You MUST use the same predicate, otherwise the lower_bound prerequisites are not met.
Not quite. [](int lhs, int rhs) { return (lhs / 10) < (rhs / 10); } is a valid compare argument for std::lower_bound applied to a std::set<int>, because it's never inconsistent with the ordering of the set.
the container lower_bounds don't have a compare parameter, they always use the container's comparison.
I removed the part about want lower bound for the same predicate as the container, since it was a minor footnote that attracted too much problems.
@Caleth Nitpick: std::set<int> foo{1, 2, 3}; - With [](int lhs, int rhs) { return (lhs / 10) < (rhs / 10); } it will return false for every comparison in contrast to what the comparator used by the std::set<int> will return. :)
Yes, and that's fine. std::lower_bound will find the first element of the equivalence group. It even works with the compares flipped, but not for multi_set
@Caleth Ah... you're right.

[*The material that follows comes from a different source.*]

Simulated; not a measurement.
{"series": "The ions of Cr(O)X, in the gas", "what_changes": "the ligand X", "about": "These values are gathered from the members' own records, and the series may have further members that aren't given here. A pair of members is compared in the methods that have both. The methods disagree on it if two put it in opposite orders, each by more than any stated margin, and it's otherwise too close to tell if one is within that margin. Signs are counted likewise. A percentage is null where the mean size is within the margin. Agreement between methods doesn't show that they're right.", "quantities": [{"quantity": "the vertical ionisation energy, in eV", "methods_and_checks": ["Single points in PySCF, in a triple-zeta basis with diffuse functions (quadruple zeta for CCSD(T)), on ωB97X-D3(BJ) structures, with a shared spin–orbit shift and, unless the value is vertical, zero-point energy. A member may never have been made. The check that follows covers only the members that are marked as within it. On 24 measured vertical ionisation energies of transition metals' compounds (d⁰ and d¹⁰ halides and oxides, metallocenes and two carbonyls), ωB97M-V is off by a mean of 0.22 eV (2.3%), which passes the limit of 5% that was set beforehand, as do its trends."], "members": [{"member": "CrOF (X = F)", "note": "In ωB97M-V, CrOF⁺ at the neutral's structure is a mixture of spins (⟨S²⟩ is 2.23, against 2.00 for a pure triplet), and no energy is corrected for that. In the reference determinant of B2GP-PLYP-D3(BJ), CrOF is a mixture of spins (⟨S²⟩ is 4.19, against 3.75 for a pure quartet), which makes B2GP-PLYP-D3(BJ) less sure.", "ωB97M-V": 9.61, "PBE0-D3(BJ)": 9.63, "r²SCAN-D4": 9.5, "B2GP-PLYP-D3(BJ)": 10.02, "CCSD(T)": 9.58}, {"member": "CrOCl (X = Cl)", "note": "In ωB97M-V, CrOCl⁺ at the neutral's structure is a mixture of spins (⟨S²⟩ is 2.22, against 2.00 for a pure triplet), and no energy is corrected for that. In the reference determinant of B2GP-PLYP-D3(BJ), CrOCl is a mixture of spins (⟨S²⟩ is 4.22, against 3.75 for a pure quartet), which makes B2GP-PLYP-D3(BJ) less sure.", "ωB97M-V": 9.52, "PBE0-D3(BJ)": 9.47, "r²SCAN-D4": 9.29, "B2GP-PLYP-D3(BJ)": 9.83, "CCSD(T)": 9.43}, {"member": "CrOBr (X = Br)", "note": "In ωB97M-V, CrOBr⁺ at the neutral's structure is a mixture of spins (⟨S²⟩ is 2.23, against 2.00 for a pure triplet), and no energy is corrected for that. In the reference determinant of B2GP-PLYP-D3(BJ), CrOBr is a mixture of spins (⟨S²⟩ is 4.23, against 3.75 for a pure quartet), which makes B2GP-PLYP-D3(BJ) less sure.", "ωB97M-V": 9.42, "PBE0-D3(BJ)": 9.31, "r²SCAN-D4": 9.13, "B2GP-PLYP-D3(BJ)": 9.66, "CCSD(T)": 9.28}, {"member": "CrO(OH) (X = OH, hydroxo)", "note": "The double hybrid lies 0.77 eV outside the other functionals' range for this value. Either side may be wrong, as where one determinant describes a species badly. In ωB97M-V, CrO(OH)⁺ at the neutral's structure is a mixture of spins (⟨S²⟩ is 2.17, against 2.00 for a pure triplet), and no energy is corrected for that.", "ωB97M-V": 8.94, "PBE0-D3(BJ)": 8.93, "r²SCAN-D4": 8.8, "B2GP-PLYP-D3(BJ)": 9.7, "CCSD(T)": 8.89}], "agreement": {"margin": 0.05, "all methods": {"on_each_member's_sign": {"agree": 4, "disagree": 0}, "on_each_pair's_order": {"agree": 5, "disagree": 0, "too_close_to_tell": 1}}, "PBE0-D3(BJ) against ωB97M-V": {"on_each_member's_sign": {"agree": 4, "disagree": 0}, "on_each_pair's_order": {"agree": 6, "disagree": 0}, "mean_difference": -0.0375, "mean_absolute_difference_as_percent_of_the_mean_size": 0.5, "mean_absolute_difference_in_changes_between_members_as_percent_of_their_mean_size": 20.4}, "r²SCAN-D4 against ωB97M-V": {"on_each_member's_sign": {"agree": 4, "disagree": 0}, "on_each_pair's_order": {"agree": 6, "disagree": 0}, "mean_difference": -0.192, "mean_absolute_difference_as_percent_of_the_mean_size": 2.1, "mean_absolute_difference_in_changes_between_members_as_percent_of_their_mean_size": 29.9}, "B2GP-PLYP-D3(BJ) against ωB97M-V": {"on_each_member's_sign": {"agree": 4, "disagree": 0}, "on_each_pair's_order": {"agree": 5, "disagree": 0, "too_close_to_tell": 1}, "mean_difference": 0.43, "mean_absolute_difference_as_percent_of_the_mean_size": 4.6, "mean_absolute_difference_in_changes_between_members_as_percent_of_their_mean_size": 78.7}, "CCSD(T) against ωB97M-V": {"on_each_member's_sign": {"agree": 4, "disagree": 0}, "on_each_pair's_order": {"agree": 6, "disagree": 0}, "mean_difference": -0.0775, "mean_absolute_difference_as_percent_of_the_mean_size": 0.8, "mean_absolute_difference_in_changes_between_members_as_percent_of_their_mean_size": 17.5}}}, {"quantity": "the adiabatic ionisation energy, in eV", "methods_and_checks": ["Single points in PySCF, in a triple-zeta basis with diffuse functions (quadruple zeta for CCSD(T)), on ωB97X-D3(BJ) structures, with a shared spin–orbit shift and, unless the value is vertical, zero-point energy. A member may never have been made. The check that follows covers only the members that are marked as within it. On 23 measured adiabatic ionisation energies of transition metals' compounds (small oxides, carbonyls, Cp compounds and three monofluorides), ωB97M-V is off by a mean of 0.22 eV (2.9%), which passes the limit of 5% that was set beforehand, as do its trends."], "members": [{"member": "CrOF (X = F)", "note": "In the reference determinant of B2GP-PLYP-D3(BJ), CrOF is a mixture of spins (⟨S²⟩ is 4.19, against 3.75 for a pure quartet), which makes B2GP-PLYP-D3(BJ) less sure. In the reference determinant of CCSD(T), CrOF⁺ is a mixture of spins (⟨S²⟩ is 2.27, against 2.00 for a pure triplet), which makes CCSD(T) and B2GP-PLYP-D3(BJ) less sure.", "ωB97M-V": 9.39, "PBE0-D3(BJ)": 9.43, "r²SCAN-D4": 9.37, "B2GP-PLYP-D3(BJ)": 9.52, "CCSD(T)": 9.34}, {"member": "CrOCl (X = Cl)", "note": "The methods disagree on the spin of CrOCl⁺: the singlet is lower in B2GP-PLYP-D3(BJ), by up to 0.48 eV. The relaxed CrOCl⁺ is taken as the triplet in every method. In the reference determinant of B2GP-PLYP-D3(BJ), CrOCl is a mixture of spins (⟨S²⟩ is 4.22, against 3.75 for a pure quartet), which makes B2GP-PLYP-D3(BJ) less sure. Its own record has more doubts.", "ωB97M-V": 9.29, "PBE0-D3(BJ)": 9.28, "r²SCAN-D4": 9.16, "B2GP-PLYP-D3(BJ)": 9.14, "CCSD(T)": 9.16}, {"member": "CrOBr (X = Br)", "note": "The methods disagree on the spin of CrOBr⁺: the singlet is lower in B2GP-PLYP-D3(BJ), by up to 0.43 eV. The relaxed CrOBr⁺ is taken as the triplet in every method. In the reference determinant of B2GP-PLYP-D3(BJ), CrOBr is a mixture of spins (⟨S²⟩ is 4.23, against 3.75 for a pure quartet), which makes B2GP-PLYP-D3(BJ) less sure. Its own record has more doubts.", "ωB97M-V": 9.19, "PBE0-D3(BJ)": 9.14, "r²SCAN-D4": 9.01, "B2GP-PLYP-D3(BJ)": 8.92, "CCSD(T)": 9.03}, {"member": "CrO(OH) (X = OH, hydroxo)", "note": "In the reference determinant of CCSD(T), CrO(OH)⁺ is a mixture of spins (⟨S²⟩ is 2.19, against 2.00 for a pure triplet), which makes CCSD(T) and B2GP-PLYP-D3(BJ) less sure.", "ωB97M-V": 8.75, "PBE0-D3(BJ)": 8.77, "r²SCAN-D4": 8.73, "B2GP-PLYP-D3(BJ)": 8.6, "CCSD(T)": 8.66}], "agreement": {"margin": 0.05, "all methods": {"on_each_member's_sign": {"agree": 4, "disagree": 0}, "on_each_pair's_order": {"agree": 6, "disagree": 0}}, "PBE0-D3(BJ) against ωB97M-V": {"on_each_member's_sign": {"agree": 4, "disagree": 0}, "on_each_pair's_order": {"agree": 6, "disagree": 0}, "mean_difference": 0.0, "mean_absolute_difference_as_percent_of_the_mean_size": 0.3, "mean_absolute_difference_in_changes_between_members_as_percent_of_their_mean_size": 14.9}, "r²SCAN-D4 against ωB97M-V": {"on_each_member's_sign": {"agree": 4, "disagree": 0}, "on_each_pair's_order": {"agree": 6, "disagree": 0}, "mean_difference": -0.0875, "mean_absolute_difference_as_percent_of_the_mean_size": 1.0, "mean_absolute_difference_in_changes_between_members_as_percent_of_their_mean_size": 29.2}, "B2GP-PLYP-D3(BJ) against ωB97M-V": {"on_each_member's_sign": {"agree": 4, "disagree": 0}, "on_each_pair's_order": {"agree": 6, "disagree": 0}, "mean_difference": -0.11, "mean_absolute_difference_as_percent_of_the_mean_size": 1.9, "mean_absolute_difference_in_changes_between_members_as_percent_of_their_mean_size": 59.4}, "CCSD(T) against ωB97M-V": {"on_each_member's_sign": {"agree": 4, "disagree": 0}, "on_each_pair's_order": {"agree": 6, "disagree": 0}, "mean_difference": -0.107, "mean_absolute_difference_as_percent_of_the_mean_size": 1.2, "mean_absolute_difference_in_changes_between_members_as_percent_of_their_mean_size": 18.3}}}, {"quantity": "the adiabatic electron affinity, in eV", "methods_and_checks": ["Single points in PySCF, in a triple-zeta basis with diffuse functions (quadruple zeta for CCSD(T)), on ωB97X-D3(BJ) structures, with a shared spin–orbit shift and, unless the value is vertical, zero-point energy. A member may never have been made. On 35 measured adiabatic electron affinities of transition metals' compounds (mostly oxides and carbonyls, with only two halides), ωB97M-V is off by a mean of 0.21 eV (9.9%), which passes the limit of 12% that was set beforehand, as do its trends. That is provisional, since 1 more, among the largest, hadn't ended."], "members": [{"member": "CrOF (X = F)", "note": "In the reference determinant of B2GP-PLYP-D3(BJ), CrOF is a mixture of spins (⟨S²⟩ is 4.19, against 3.75 for a pure quartet), which makes B2GP-PLYP-D3(BJ) less sure.", "ωB97M-V": 1.59, "PBE0-D3(BJ)": 1.58, "r²SCAN-D4": 1.47, "B2GP-PLYP-D3(BJ)": 1.82, "CCSD(T)": 1.44}, {"member": "CrOCl (X = Cl)", "note": "In the reference determinant of B2GP-PLYP-D3(BJ), CrOCl is a mixture of spins (⟨S²⟩ is 4.22, against 3.75 for a pure quartet), which makes B2GP-PLYP-D3(BJ) less sure.", "ωB97M-V": 1.95, "PBE0-D3(BJ)": 1.93, "r²SCAN-D4": 1.84, "B2GP-PLYP-D3(BJ)": 2.18, "CCSD(T)": 1.8}, {"member": "CrOBr (X = Br)", "note": "In the reference determinant of B2GP-PLYP-D3(BJ), CrOBr is a mixture of spins (⟨S²⟩ is 4.23, against 3.75 for a pure quartet), which makes B2GP-PLYP-D3(BJ) less sure.", "ωB97M-V": 2.04, "PBE0-D3(BJ)": 2.01, "r²SCAN-D4": 1.92, "B2GP-PLYP-D3(BJ)": 2.28, "CCSD(T)": 1.9}, {"member": "CrO(OH) (X = OH, hydroxo)", "ωB97M-V": 1.19, "PBE0-D3(BJ)": 1.18, "r²SCAN-D4": 1.08, "B2GP-PLYP-D3(BJ)": 1.11, "CCSD(T)": 1.04}], "agreement": {"margin": 0.05, "all methods": {"on_each_member's_sign": {"agree": 4, "disagree": 0}, "on_each_pair's_order": {"agree": 6, "disagree": 0}}, "PBE0-D3(BJ) against ωB97M-V": {"on_each_member's_sign": {"agree": 4, "disagree": 0}, "on_each_pair's_order": {"agree": 6, "disagree": 0}, "mean_difference": -0.0175, "mean_absolute_difference_as_percent_of_the_mean_size": 1.0, "mean_absolute_difference_in_changes_between_members_as_percent_of_their_mean_size": 2.4}, "r²SCAN-D4 against ωB97M-V": {"on_each_member's_sign": {"agree": 4, "disagree": 0}, "on_each_pair's_order": {"agree": 6, "disagree": 0}, "mean_difference": -0.115, "mean_absolute_difference_as_percent_of_the_mean_size": 6.8, "mean_absolute_difference_in_changes_between_members_as_percent_of_their_mean_size": 1.4}, "B2GP-PLYP-D3(BJ) against ωB97M-V": {"on_each_member's_sign": {"agree": 4, "disagree": 0}, "on_each_pair's_order": {"agree": 6, "disagree": 0}, "mean_difference": 0.155, "mean_absolute_difference_as_percent_of_the_mean_size": 11.5, "mean_absolute_difference_in_changes_between_members_as_percent_of_their_mean_size": 33.0}, "CCSD(T) against ωB97M-V": {"on_each_member's_sign": {"agree": 4, "disagree": 0}, "on_each_pair's_order": {"agree": 6, "disagree": 0}, "mean_difference": -0.148, "mean_absolute_difference_as_percent_of_the_mean_size": 8.7, "mean_absolute_difference_in_changes_between_members_as_percent_of_their_mean_size": 1.0}}}, {"quantity": "the peak of the total cross section for ionisation by electrons, in Å²", "methods_and_checks": ["The binary-encounter-Bethe (BEB) model, on Hartree–Fock orbitals from PySCF, with core potentials beyond Ne. On 1 measured peak cross section of a transition metal's compound, BEB is off by 0.30 Å² (2.0%), but that is too few to judge."], "members": [{"member": "CrOF (X = F)", "note": "In the reference determinant of B2GP-PLYP-D3(BJ), CrOF is a mixture of spins (⟨S²⟩ is 4.19, against 3.75 for a pure quartet), which makes B2GP-PLYP-D3(BJ) less sure.", "BEB": 5.23}, {"member": "CrOCl (X = Cl)", "note": "In the reference determinant of B2GP-PLYP-D3(BJ), CrOCl is a mixture of spins (⟨S²⟩ is 4.22, against 3.75 for a pure quartet), which makes B2GP-PLYP-D3(BJ) less sure.", "BEB": 7.41}, {"member": "CrOBr (X = Br)", "note": "In the reference determinant of B2GP-PLYP-D3(BJ), CrOBr is a mixture of spins (⟨S²⟩ is 4.23, against 3.75 for a pure quartet), which makes B2GP-PLYP-D3(BJ) less sure.", "BEB": 8.33}, {"member": "CrO(OH) (X = OH, hydroxo)", "BEB": 6.22}]}, {"quantity": "the mean static electronic polarisability, in Å³", "methods_and_checks": ["ωB97M-V without its VV10 term, in PySCF, with all electrons in x2c-TZVPPall and diffuse functions. The polarisability is the electronic part alone, from the dipole in small static fields. The check that follows covers only the members that are marked as within it. On 16 measured polarisabilities (of hydrides, halides, three metallocenes and OsO4), ωB97M-V is off by a mean of 0.31 Å³ (3.6%), which passes the limit of 6% that was set beforehand, as do its trends."], "members": [{"member": "CrOF (X = F)", "note": "In the reference determinant of B2GP-PLYP-D3(BJ), CrOF is a mixture of spins (⟨S²⟩ is 4.19, against 3.75 for a pure quartet), which makes B2GP-PLYP-D3(BJ) less sure.", "ωB97M-V": 5.38}, {"member": "CrOCl (X = Cl)", "note": "In the reference determinant of B2GP-PLYP-D3(BJ), CrOCl is a mixture of spins (⟨S²⟩ is 4.22, against 3.75 for a pure quartet), which makes B2GP-PLYP-D3(BJ) less sure.", "ωB97M-V": 7.57}, {"member": "CrOBr (X = Br)", "note": "In the reference determinant of B2GP-PLYP-D3(BJ), CrOBr is a mixture of spins (⟨S²⟩ is 4.23, against 3.75 for a pure quartet), which makes B2GP-PLYP-D3(BJ) less sure.", "ωB97M-V": 8.76}, {"member": "CrO(OH) (X = OH, hydroxo)", "ωB97M-V": 6.24}]}]}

I wasn't restricting my thought to lower_bound specifically. :)
2

Yes, as you already mentioned, the container offers a container::foo when it can be implemented more efficiently than the generic foo. Note that the latter is agnostic of the underlying container, you either use iterators or a ranges view, hence it cannot use knowledge of the containers internals as container::foo can. Though, when calling code is aware of the type of the container, as eg in

template <typename container>
void bar(container& c) {
     // do something that requires lower_bound
}

then the trade off is to write code to call container::lower_bound when it exists, and the generic algorithm otherwise, or just call the generic algorithm always at the expense of possibly worse runtime.